My husband is constantly doing little things to annoy me! poking me, hiding my phone, saying things that he knows bugs me. Basically just being childish. Why does he purposely want to annoy me?? He has always pretty much been like this since I've known him, but sometimes he annoys me so bad that I want get seriously really upset & all he does is laughs. 

Any advice?!? :) 

Re: Why does my husband do things to purposely annoy me???

  • My husband is constantly doing little things to annoy me! poking me, hiding my phone, saying things that he knows bugs me. Basically just being childish. Why does he purposely want to annoy me?? He has always pretty much been like this since I've known him, but sometimes he annoys me so bad that I want get seriously really upset & all he does is laughs. 

    Any advice?!? :) 
    Why does he say that he does this?
    What did he say when you told him that it bothered you?
    image
  • So he was like this before you married him and even after you calmly expressed how his behavior made you feel, he didn't change and the Magic wedding band didn't change him. Guessing you also knew he didn't help around the house before you got married as well.

    My husband drives me nuts sometimes but never makes me angry and can always make me laugh even when I want to be mad.

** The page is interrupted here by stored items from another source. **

Relaxed structures: SrZrO3

Hydrostatic pressure was applied to SrZrO3. The atoms and the lattice relaxed at each pressure.

SrZrO3 (P4mm), unstable to distortion according to a learned potential, relaxed in PBE (VASP):
{"group": "P4mm", "cell": {"a": 4.162, "c": 4.227}, "sites": [["O", "1a", 0, 0, 0.564], ["O", "2c", 0, 0.5, 0.0399], ["Sr", "1b", 0.5, 0.5, 0.631], ["Zr", "1a", 0, 0, 0.0851]]}

SrZrO3 (P4mm), at 3 GPa, relaxed in PBE (VASP):
{"group": "P4mm", "cell": {"a": 4.138, "c": 4.187}, "sites": [["O", "1a", 0, 0, 0.5667], ["O", "2c", 0, 0.5, 0.0433], ["Sr", "1b", 0.5, 0.5, 0.6228], ["Zr", "1a", 0, 0, 0.084]]}

SrZrO3 (P4mm), at 6 GPa, relaxed in PBE (VASP):
{"group": "P4mm", "cell": {"a": 4.115, "c": 4.154}, "sites": [["O", "1a", 0, 0, 0.5686], ["O", "2c", 0, 0.5, 0.0459], ["Sr", "1b", 0.5, 0.5, 0.6162], ["Zr", "1a", 0, 0, 0.0834]]}

SrZrO3 (P4mm), at 9 GPa, relaxed in PBE (VASP):
{"group": "P4mm", "cell": {"a": 4.093, "c": 4.126}, "sites": [["O", "1a", 0, 0, 0.5701], ["O", "2c", 0, 0.5, 0.0477], ["Sr", "1b", 0.5, 0.5, 0.6113], ["Zr", "1a", 0, 0, 0.0832]]}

If he didn't however get that his actions were upsetting me and to make it worse laughed when I got upset, it would be time for a Come to Jesus talk
  • Ha...my husband acts in a similar manner.  He enjoys being silly, teasing me, and being just a bit pesky.  I enjoy his silliness most of the time, and don't want to take away that goofy side of him.  However, there are times when you just want a straight answer without having to play along!  We're constantly working on improving our communication, both verbal, and nonverbal.  That includes me communicating to him when it's time to set aside the jokes, and be serious for a moment (and have him understand it). 

    Twice, when we were first dating, I had moments of such great frustration that I had to break down, crying, to get him to really understand that I was feeling stress/anxiety, and just couldn't handle him being silly at that particular moment.  He simply didn't understand how frustrated I was getting, and I had to sit him down and explain it to him (he has no natural empathy).  I had to ask him in what ways I could communicate to him clearly (without a breakdown) when I needed him to be serious with me.

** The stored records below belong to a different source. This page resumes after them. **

The defect with the wall at one place (Al108N107P), relaxed in r2SCAN+rVV10:
216
Lattice="9.9454 0 0 0 8.2116 0 -0.0002 2.931 27.5021" pbc="T T T"
N 2.643 0.245 0.375
N 7.614 0.246 0.375
Al 4.557 0.256 0.38
Al 9.528 0.257 0.381
N 0.156 1.986 0.713
Al 2.07 1.974 0.716
N 5.128 1.986 0.713
Al 7.042 1.974 0.716
N 2.639 5.532 1.394
Al 4.558 5.533 1.402
N 7.611 5.532 1.394
Al 9.53 5.534 1.401
N 0.169 7.281 1.703
Al 2.055 7.276 1.696
N 5.142 7.281 1.706
Al 7.026 7.276 1.697
N 2.653 2.594 2.384
Al 4.542 2.592 2.379
N 7.625 2.595 2.384
Al 9.514 2.592 2.377
N 0.167 4.343 2.718
Al 2.057 4.349 2.714
N 5.139 4.344 2.721
Al 7.029 4.349 2.714
N 2.649 7.872 3.39
Al 4.544 7.873 3.396
N 7.62 7.872 3.391
Al 9.516 7.873 3.391
N 0.162 1.417 3.728
Al 2.059 1.415 3.732
N 5.135 1.417 3.733
Al 7.031 1.416 3.733
N 2.649 4.934 4.408
Al 4.545 4.933 4.412
N 7.621 4.935 4.408
Al 9.517 4.933 4.407
N 0.163 6.693 4.73
Al 2.061 6.694 4.737
N 5.135 6.693 4.739
Al 7.032 6.694 4.738
N 2.65 2.003 5.421
Al 4.547 2.002 5.425
N 7.621 2.004 5.423
Al 9.519 2.003 5.418
N 0.164 3.76 5.753
Al 2.059 3.761 5.754
N 5.135 3.761 5.759
Al 7.03 3.762 5.756
N 2.649 7.28 6.427
Al 4.545 7.282 6.428
N 7.621 7.281 6.428
Al 9.517 7.284 6.413
N 0.162 0.827 6.764
Al 2.059 0.825 6.765
N 5.134 0.826 6.776
Al 7.03 0.825 6.77
N 2.654 4.347 7.447
Al 9.517 4.345 7.445
N 7.627 4.352 7.446
Al 4.545 4.343 7.455
N 0.167 6.101 7.748
Al 2.057 6.102 7.776
N 5.137 6.101 7.773
Al 7.023 6.104 7.779
N 2.658 1.416 8.458
Al 4.544 1.423 8.473
N 7.629 1.414 8.463
Al 9.514 1.424 8.457
N 0.149 3.166 8.772
Al 2.065 3.161 8.767
N 5.135 3.165 8.779
Al 7.056 3.165 8.774
N 2.649 6.702 9.44
Al 4.565 6.721 9.442
N 7.597 6.713 9.446
Al 9.504 6.727 9.392
N 0.164 8.437 9.759
Al 2.08 8.429 9.775
Al 7.038 8.443 9.793
N 5.124 8.451 9.8
Al 0.245 3.78 10.554
N 2.16 3.757 10.551
Al 5.246 3.771 10.555
N 7.158 3.765 10.557
N 9.635 5.532 10.806
Al 2.768 5.477 10.858
N 4.659 5.496 10.864
Al 7.709 5.507 10.897
Al 0.241 9.051 11.518
N 2.165 9.037 11.555
Al 5.236 9.048 11.582
N 7.146 9.041 11.572
Al 2.773 2.563 11.849
N 9.607 2.55 11.844
N 4.641 2.58 11.866
Al 7.716 2.579 11.897
Al 0.376 6.263 12.357
N 2.238 6.135 12.525
Al 5.163 6.126 12.544
N 7.036 6.132 12.535
Al 2.768 7.893 12.908
N 4.642 7.891 12.925
Al 7.718 7.851 12.9
N 9.62 7.915 12.871
Al 0.365 2.908 13.549
N 2.239 3.1 13.58
Al 5.157 3.134 13.594
N 7.037 3.114 13.586
Al 2.687 4.923 13.939
N 4.633 4.931 13.938
Al 7.379 4.925 13.939
P 9.6 4.935 13.939
Al 0.254 8.369 14.632
N 2.154 8.418 14.618
Al 5.255 8.438 14.625
N 7.15 8.421 14.616
Al 7.72 1.985 14.943
N 9.624 1.908 14.973
Al 2.763 1.96 14.979
N 4.646 1.973 14.982
N 2.239 5.521 15.7
Al 5.158 5.518 15.675
N 7.035 5.521 15.687
Al 0.368 5.578 15.9
Al 2.77 7.295 16
N 4.647 7.297 15.992
Al 7.713 7.256 15.991
N 9.617 7.296 16.064
N 7.15 2.578 16.649
Al 0.256 2.577 16.656
N 2.157 2.573 16.659
Al 5.25 2.572 16.663
Al 2.77 4.315 17.036
N 4.647 4.317 17.027
Al 7.715 4.346 17
N 9.62 4.327 17.091
Al 0.264 7.897 17.729
N 2.163 7.868 17.693
Al 5.244 7.865 17.687
N 7.137 7.865 17.686
Al 2.754 9.625 18.027
N 4.652 9.623 18.024
Al 7.728 9.625 18.018
N 9.621 9.643 18.042
N 2.162 4.927 18.715
Al 5.245 4.926 18.706
N 7.138 4.929 18.704
Al 0.263 4.922 18.762
Al 2.754 6.689 19.042
N 4.651 6.687 19.035
Al 7.725 6.69 19.04
N 9.625 6.692 19.058
Al 0.266 10.219 19.729
N 2.165 10.213 19.719
Al 5.24 10.21 19.715
N 7.136 10.211 19.712
Al 2.758 3.756 20.065
N 4.652 3.756 20.058
Al 7.723 3.757 20.058
N 9.618 3.753 20.093
Al 0.268 7.281 20.745
N 2.165 7.279 20.733
Al 5.239 7.277 20.728
N 7.136 7.278 20.731
Al 2.754 9.037 21.069
N 4.651 9.036 21.067
Al 7.725 9.038 21.066
N 9.623 9.038 21.075
Al 5.24 4.345 21.747
N 7.134 4.347 21.748
Al 0.267 4.346 21.767
N 2.164 4.347 21.752
Al 2.755 6.105 22.084
N 4.65 6.104 22.08
Al 7.725 6.104 22.083
N 9.622 6.104 22.091
Al 0.265 9.625 22.766
N 2.164 9.626 22.761
Al 5.239 9.624 22.759
N 7.136 9.626 22.758
Al 2.756 3.172 23.097
N 4.65 3.171 23.096
Al 7.726 3.173 23.094
N 9.621 3.17 23.107
Al 0.267 6.693 23.776
N 2.164 6.691 23.774
Al 5.24 6.692 23.77
N 7.136 6.691 23.772
Al 2.755 8.447 24.106
N 4.651 8.448 24.109
Al 7.727 8.447 24.105
N 9.623 8.449 24.114
Al 0.269 3.758 24.796
N 2.159 3.764 24.785
Al 5.241 3.758 24.789
N 7.131 3.764 24.784
Al 2.757 5.516 25.126
N 4.646 5.513 25.119
Al 7.729 5.516 25.125
N 9.618 5.513 25.123
Al 0.271 9.044 25.807
N 2.157 9.038 25.797
Al 5.244 9.044 25.805
N 7.129 9.038 25.796
Al 2.741 10.786 26.102
N 4.66 10.787 26.109
Al 7.713 10.786 26.102
N 9.632 10.787 26.112
Al 0.256 6.135 26.789
N 2.171 6.122 26.791
Al 5.229 6.134 26.787
N 7.142 6.122 26.791
Al 2.743 7.852 27.123
N 4.656 7.863 27.128
Al 7.714 7.852 27.122
N 9.628 7.863 27.128

The defect with the wall at one place (Al108N107P), relaxed in r2SCAN+rVV10:
216
Lattice="9.9454 0 0 0 8.2116 0 -0.0002 2.931 27.5021" pbc="T T T"
N 2.644 0.246 0.374
N 7.616 0.246 0.376
Al 4.558 0.256 0.38
Al 9.529 0.257 0.381
N 0.157 1.986 0.712
Al 2.071 1.974 0.714
N 5.129 1.986 0.712
Al 7.043 1.975 0.716
N 2.641 5.532 1.393
Al 4.56 5.533 1.401
N 7.613 5.532 1.395
Al 9.532 5.534 1.402
N 0.171 7.281 1.703
Al 2.056 7.276 1.695
N 5.144 7.281 1.704
Al 7.028 7.276 1.698
N 2.655 2.595 2.381
Al 4.544 2.592 2.377
N 7.627 2.595 2.384
Al 9.516 2.593 2.376
N 0.169 4.344 2.719
Al 2.059 4.349 2.712
N 5.142 4.344 2.72
Al 7.032 4.35 2.716
N 2.651 7.871 3.387
Al 4.546 7.872 3.395
N 7.623 7.871 3.392
Al 9.518 7.873 3.391
N 0.165 1.417 3.726
Al 2.062 1.415 3.728
N 5.138 1.417 3.729
Al 7.034 1.416 3.732
N 2.652 4.934 4.406
Al 4.548 4.934 4.41
N 7.624 4.935 4.411
Al 9.52 4.934 4.408
N 0.165 6.694 4.731
Al 2.063 6.694 4.733
N 5.139 6.693 4.739
Al 7.036 6.695 4.742
N 2.654 2.003 5.415
Al 4.55 2.001 5.42
N 7.624 2.004 5.421
Al 9.521 2.003 5.414
N 0.167 3.758 5.753
Al 2.063 3.759 5.753
N 5.139 3.758 5.757
Al 7.035 3.761 5.761
N 2.654 7.282 6.422
Al 4.552 7.28 6.429
N 7.624 7.284 6.435
Al 9.521 7.285 6.418
N 0.166 0.831 6.761
Al 2.063 0.827 6.76
N 5.14 0.827 6.77
Al 7.034 0.831 6.771
N 2.653 4.342 7.444
Al 4.551 4.344 7.446
Al 9.522 4.345 7.44
N 7.626 4.345 7.452
N 0.164 6.103 7.75
Al 2.06 6.101 7.76
N 5.144 6.102 7.775
Al 7.036 6.102 7.781
N 2.66 1.417 8.45
Al 4.552 1.411 8.465
N 7.63 1.421 8.466
Al 9.518 1.419 8.454
N 0.163 3.171 8.799
Al 2.052 3.163 8.792
N 5.151 3.166 8.794
Al 7.042 3.177 8.817
N 2.675 6.697 9.436
Al 9.515 6.696 9.433
Al 4.55 6.703 9.461
N 7.626 6.687 9.483
N 0.163 8.431 9.751
Al 2.083 8.432 9.762
N 5.131 8.442 9.792
Al 7.052 8.442 9.79
N 2.648 3.747 10.459
Al 4.559 3.771 10.459
N 7.616 3.796 10.495
Al 9.537 3.808 10.48
N 0.227 5.539 10.72
Al 2.141 5.493 10.755
N 5.082 5.512 10.795
Al 7 5.519 10.823
Al 0.242 9.049 11.508
N 2.16 9.023 11.547
Al 5.243 9.047 11.574
N 7.147 9.039 11.569
Al 2.763 2.53 11.881
N 9.625 2.535 11.861
N 4.656 2.559 11.888
Al 7.704 2.567 11.926
Al 0.367 6.274 12.411
N 2.269 6.126 12.533
Al 5.113 6.13 12.578
N 7.013 6.148 12.585
Al 7.713 7.846 12.902
Al 2.768 7.886 12.904
N 4.633 7.901 12.925
N 9.613 7.92 12.873
Al 0.364 2.903 13.544
N 2.23 3.099 13.582
Al 5.159 3.13 13.591
N 7.032 3.12 13.593
Al 2.688 4.918 13.935
N 4.621 4.919 13.947
Al 7.368 4.932 13.944
P 9.583 4.921 13.941
Al 0.249 8.376 14.636
N 2.148 8.418 14.615
Al 5.253 8.443 14.625
N 7.148 8.428 14.618
Al 7.718 1.988 14.949
N 9.621 1.912 14.976
Al 2.761 1.958 14.983
N 4.642 1.974 14.985
N 2.232 5.519 15.697
Al 5.153 5.517 15.68
N 7.029 5.522 15.694
Al 0.363 5.58 15.897
Al 2.765 7.294 15.997
N 4.643 7.298 15.991
Al 7.707 7.259 15.992
N 9.612 7.297 16.063
Al 0.253 2.579 16.658
N 2.153 2.573 16.66
Al 5.246 2.574 16.665
N 7.145 2.581 16.653
Al 2.764 4.316 17.036
N 4.641 4.318 17.03
Al 7.711 4.349 17.003
N 9.616 4.329 17.09
Al 0.26 7.898 17.729
N 2.159 7.868 17.692
Al 5.24 7.866 17.686
N 7.133 7.867 17.688
Al 2.751 9.625 18.027
N 4.649 9.623 18.025
Al 7.724 9.627 18.02
N 9.618 9.644 18.043
N 2.158 4.928 18.716
Al 5.242 4.927 18.708
N 7.135 4.93 18.707
Al 0.26 4.923 18.761
Al 2.751 6.689 19.041
N 4.647 6.688 19.035
Al 7.722 6.692 19.04
N 9.622 6.693 19.058
Al 0.264 10.219 19.73
N 2.162 10.214 19.719
Al 5.237 10.21 19.716
N 7.133 10.212 19.714
Al 2.755 3.757 20.065
N 4.649 3.756 20.06
Al 7.72 3.758 20.06
N 9.615 3.754 20.093
Al 0.266 7.282 20.745
N 2.163 7.279 20.733
Al 5.237 7.278 20.728
N 7.133 7.28 20.732
Al 2.752 9.038 21.07
N 4.648 9.036 21.067
Al 7.723 9.038 21.067
N 9.621 9.039 21.076
Al 5.238 4.345 21.748
N 7.133 4.347 21.749
Al 0.266 4.346 21.767
N 2.162 4.348 21.752
Al 2.753 6.106 22.084
N 4.649 6.104 22.08
Al 7.723 6.105 22.083
N 9.621 6.105 22.091
Al 0.264 9.626 22.766
N 2.163 9.626 22.761
Al 5.237 9.624 22.759
N 7.135 9.626 22.759
Al 2.755 3.172 23.096
N 4.649 3.172 23.096
Al 7.725 3.173 23.095
N 9.62 3.171 23.107
Al 0.266 6.694 23.776
N 2.163 6.691 23.773
Al 5.239 6.693 23.769
N 7.135 6.691 23.773
Al 2.755 8.448 24.106
N 4.65 8.449 24.109
Al 7.727 8.448 24.105
N 9.622 8.449 24.114
Al 0.269 3.759 24.796
N 2.159 3.764 24.785
Al 5.241 3.758 24.789
N 7.131 3.764 24.784
Al 2.757 5.516 25.125
N 4.646 5.514 25.119
Al 7.729 5.516 25.125
N 9.618 5.514 25.123
Al 0.271 9.044 25.807
N 2.157 9.039 25.797
Al 5.244 9.044 25.804
N 7.129 9.039 25.797
Al 2.742 10.786 26.101
N 4.66 10.787 26.108
Al 7.713 10.786 26.102
N 9.632 10.787 26.112
Al 0.257 6.135 26.788
N 2.171 6.123 26.79
Al 5.229 6.134 26.786
N 7.143 6.123 26.791
Al 2.744 7.852 27.122
N 4.657 7.863 27.127
Al 7.715 7.853 27.123
N 9.629 7.863 27.128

    One of our key phrases now is, "do you give me your word?"  The underlying meaning - we want to be trusted men & women of our word.  So if I ask him to give me his word on something, it means that all jokes, jabs, silliness, secrets, surprises - everything, needs to be set aside, so that he can give me complete & immediate honesty.  Most of the time, I play along with his silliness, and I let him carry on because I know he enjoys it, but if I'm already under stress, or if I don't have time for a playful back and forth - I simply ask for his word, he answers, and we move on without hurt feelings.

    He has gotten a lot better, and has even cut down his delayed answers/diversions so that he has his fun - I play along - and then he switches it off before I have to ask him for his word.  However, once this last year, he just wouldn't let up, and I had to declare mid-sentence "I love you, but cut it out, I can't handle it right now!" 

    One day, I'd love it if he could learn to read me and the situation, and switch to "serious mode" BEFORE I have to tell him to (with consistnecy), but I accept that he may never be that perceptive.  He'll never be a mind reader, so until he's better at picking up nonverbal cues, I'm fine with giving him the verbal ones.

    For you and your husband, you need to explain to him that there are appropriate and not appropriate times to be silly.  Ask him, "what can I say or do to help you understand when I've reached my limit, and really need you to settle down for my sanity?"  Understand that it is possible that your husband may not ever be perceptive enough to know the answer to that question on his own.  You don't want to take away his silly nature (because that's a large part of his personality), but help him understand when it is/isn't okay, or help him find ways that you can be silly together, in a way that doesn't annoy either of you.  It may take awhile to work out a way to communicate to him what you're feeling, in a way he'll understand, but the first step is to be honest, and open with him about it.

  • He probably thinks he's being cute and thinks your annoyance is part of the "bit".  You need to have a serious talk about what annoys you for real and what you enjoy in his silliness. 
  • Judging by your other posts he was an asshat to begin with, yet you married him and he still is an asshat. Sorry. This should have been dealt with before you married.
  • My husband is constantly doing little things to annoy me! poking me, hiding my phone, saying things that he knows bugs me. Basically just being childish. Why does he purposely want to annoy me?? He has always pretty much been like this since I've known him, but sometimes he annoys me so bad that I want get seriously really upset & all he does is laughs. 

    Any advice?!? :) 
    I am not certain if he is playing a joke on you or is purposely baiting you -- but if you have made it clear that you do not like his jokes and he does it anyway, that's being cruel and inconsiderate.

    Read him the riot act immediately: make it clear once and for all that he's to stop doing what he's doing or he'll have a real problem with you.  And if he does it again after that, tell him he will be visiting a counselor with you.

    I agree: if he has always been like this, you knew what you were in for.